A Shot in the Dark, directed by Gulinoz Javodova (who wrote the script with Tony Glynn) presents a story that we have seen many times before; a young and talented artist who is on the cusp of beginning the star-studded career they’ve always dreamed about. A structure more commonly known as The Hero’s Journey (a character sets out and is ultimately changed by the experience), it’s a story that we always seem to love. Unfortunately this time round we are let down by quite a poor script.
Isa (Rachel Finninger) is our protagonist, a budding new photographer who dreams of being a DOP in Hollywood. Isa is introduced looking at photographs (taken by “noobs”) of projects that she dismisses as “pretentious” (while artfully sucking on a cigarette) while she seems convinced her successful future is pretty much guaranteed and will be much better. Her assistant Kyle (Orlando Clinton Jr.) goes out of his way to help her, seemingly amazed that he gets to be in her company and is allowed to flirt with her. Rather than showing us someone who deserves greater things in the future we see someone who is trying to disown her present as it’s beneath her. It’s an odd and unsympathetic place to begin for a character on this journey.
This is saved by two brilliant performances from the leads. Both Finninger and Clinton Jr. deliver the clunky dialogue with more weight than script gives them, while also silently conveying a deeper, unvoiced emotion in their faces. It elevates what were two caricatures to two people with depth, complexity and (especially in the case of Isa) vulnerability. Which is lucky, because the film is about to offer a twist; Isa is going blind.
Obviously the idea of losing your sight, especially at the young age of the characters, is devastating but the film doesn’t appear to be saying much more than this. Again the script lets us down; in the first two minutes Isa explains the value of our senses and how we take them for granted, while the following ten minutes shows Isa losing her sight. The film’s message therefore feels a little on the nose but also more than a little confused because it’s narrative is more concerned with showing us the effects of someone losing their art rather than their senses; Isa appears distracted and disconnected from her colleagues; she snaps at Kyle; she stands motionless on set while the camera pulls away from her showing the busy world flashing by; and eventually she ends up in her nightmare job taking cheap portraits at a strip mall. This all leaves an odd taste in the mouth because it is unclear whether we are to feel sorry for a character that has to work a job she once thought beneath her or because a future has been cruelly taken away by a twist of fate. Either way A Shot In The Dark just leaves Isa stuck in a dead end.

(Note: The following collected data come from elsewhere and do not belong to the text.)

| Formula | Symmetry | Method | Result |
|---|---|---|---|
| Ti2CoPt2CuAl2 | P-4m2 | DFT (r2SCAN) | mean Bader charge (Ti) 1.50 e; mean Bader charge (Co) -0.55 e; mean Bader charge (Pt) -2.74 e; mean Bader charge (Cu) -0.57 e; mean Bader charge (Al) 1.80 e |
| LaCoN3 | P-1 | DFT (r2SCAN) | mean Bader charge (La) 1.92 e; mean Bader charge (Co) 0.57 e; mean Bader charge (N) -0.83 e |
| Ba3Mn2TaO9 | C2/m | r2SCAN+U | mean Bader charge (Ba) 1.58 e; mean Bader charge (Mn) 1.91 e; mean Bader charge (Ta) 2.94 e; mean Bader charge (O) -1.28 e |
| LaPd8Pt4 | I4/mmm | DFT (r2SCAN) | mean Bader charge (La) 1.77 e; mean Bader charge (Pd) -0.06 e; mean Bader charge (Pt) -0.33 e |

The script may be subverting the tropes of the Hero’s Journey but in its execution it does not leave a satisfying ending. However whatever the conclusion the film is trying to give us, the real problem is the story isn’t making any obvious point here, in fact, it achieves little more than giving us a “what-if?” scenario – what if you suddenly went blind? And we probably already know that that would be pretty awful.